Aim of the task ->
Answer these from the page excerpt below:
(a) What was the approximate total purchase price of the Hopewell Pipeline?
(b) To what amount were the lender commitments raised under the Amended and Restated Credit Agreement?
(c) Which bank acts as administrative agent under that agreement?

Page excerpt ->
*-*-*

Hopewell Pipeline. On July 19, 2013, the Partnership purchased the Hopewell Pipeline, which originates at the Tyler Refinery and terminates at the Hopewell Station, where it effectively connects to the Big Sandy Pipeline. The Hopewell Pipeline and the Big Sandy Pipeline form essentially one pipeline link between the Tyler Refinery and the Big Sandy Terminal. The aggregate purchase price for the Hopewell Pipeline was approximately $5.7 million, which has been preliminarily allocated to property, plant and equipment. The property, plant and equipment valuation is subject to change during the purchase price allocation period.
Other Developments
Amended and Restated Credit Facility. On July 9, 2013, we entered into the Amended and Restated Credit Agreement, which amended and restated our senior secured revolving credit agreement, which we originally entered into on November 7, 2012, with Fifth Third Bank, as administrative agent, and a syndicate of lenders. Under the terms of the Amended and Restated Credit Agreement, the lender commitments were increased from $175.0 million to $400.0 million and a dual currency borrowing tranche was added that permits draw downs in U.S. or Canadian dollars. The Amended and Restated Credit Agreement also contains an accordion feature whereby the Partnership can increase the size of the credit facility to an aggregate of $450.0 million, subject to receiving increased or new commitments from lenders and the satisfaction of certain other conditions precedent.

*-*-*

Raw data ->
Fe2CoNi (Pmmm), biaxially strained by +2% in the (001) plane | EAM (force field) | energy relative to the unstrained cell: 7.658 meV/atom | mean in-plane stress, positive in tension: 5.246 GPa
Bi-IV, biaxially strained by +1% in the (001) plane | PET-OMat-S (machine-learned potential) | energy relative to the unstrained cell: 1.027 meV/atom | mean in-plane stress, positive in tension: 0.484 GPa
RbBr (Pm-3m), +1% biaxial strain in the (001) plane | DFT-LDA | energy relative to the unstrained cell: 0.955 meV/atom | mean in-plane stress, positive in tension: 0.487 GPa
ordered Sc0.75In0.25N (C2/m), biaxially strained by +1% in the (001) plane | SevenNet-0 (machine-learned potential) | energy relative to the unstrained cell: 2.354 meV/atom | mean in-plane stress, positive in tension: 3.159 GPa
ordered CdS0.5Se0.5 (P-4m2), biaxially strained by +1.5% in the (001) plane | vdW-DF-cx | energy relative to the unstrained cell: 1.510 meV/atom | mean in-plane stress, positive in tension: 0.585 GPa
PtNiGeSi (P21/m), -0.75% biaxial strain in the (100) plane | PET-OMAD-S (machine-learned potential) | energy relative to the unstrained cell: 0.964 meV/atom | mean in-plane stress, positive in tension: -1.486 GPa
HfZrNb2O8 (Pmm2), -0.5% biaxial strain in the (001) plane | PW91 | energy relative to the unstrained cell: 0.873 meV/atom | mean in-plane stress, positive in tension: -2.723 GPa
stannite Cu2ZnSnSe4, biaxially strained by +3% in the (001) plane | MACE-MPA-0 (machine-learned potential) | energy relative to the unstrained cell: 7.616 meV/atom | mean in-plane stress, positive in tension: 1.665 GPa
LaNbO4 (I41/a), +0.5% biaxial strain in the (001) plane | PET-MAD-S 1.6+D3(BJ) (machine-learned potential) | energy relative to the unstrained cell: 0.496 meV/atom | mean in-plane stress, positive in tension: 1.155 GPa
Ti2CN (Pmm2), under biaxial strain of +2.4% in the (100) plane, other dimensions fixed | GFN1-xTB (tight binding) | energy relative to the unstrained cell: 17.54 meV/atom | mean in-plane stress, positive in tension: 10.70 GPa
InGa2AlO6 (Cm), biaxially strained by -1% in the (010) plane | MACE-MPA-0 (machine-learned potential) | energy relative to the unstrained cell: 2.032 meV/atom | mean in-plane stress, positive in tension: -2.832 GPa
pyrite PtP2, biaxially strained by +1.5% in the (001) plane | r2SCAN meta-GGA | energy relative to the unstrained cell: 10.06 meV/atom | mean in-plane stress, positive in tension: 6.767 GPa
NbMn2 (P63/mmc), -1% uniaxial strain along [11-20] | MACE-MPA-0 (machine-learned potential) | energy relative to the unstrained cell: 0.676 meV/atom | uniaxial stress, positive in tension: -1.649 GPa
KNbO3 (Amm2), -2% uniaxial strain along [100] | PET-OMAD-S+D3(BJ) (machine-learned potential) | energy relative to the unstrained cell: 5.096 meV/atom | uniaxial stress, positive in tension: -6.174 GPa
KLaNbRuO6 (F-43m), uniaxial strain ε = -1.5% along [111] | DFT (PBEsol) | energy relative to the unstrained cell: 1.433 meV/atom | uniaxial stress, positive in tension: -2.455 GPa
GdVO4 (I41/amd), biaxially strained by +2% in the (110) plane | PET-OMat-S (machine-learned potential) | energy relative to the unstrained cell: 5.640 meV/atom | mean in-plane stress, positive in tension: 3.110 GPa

*-*-*

Task solution ->
(a) About $5.7 million.
(b) $400.0 million.
(c) Fifth Third Bank.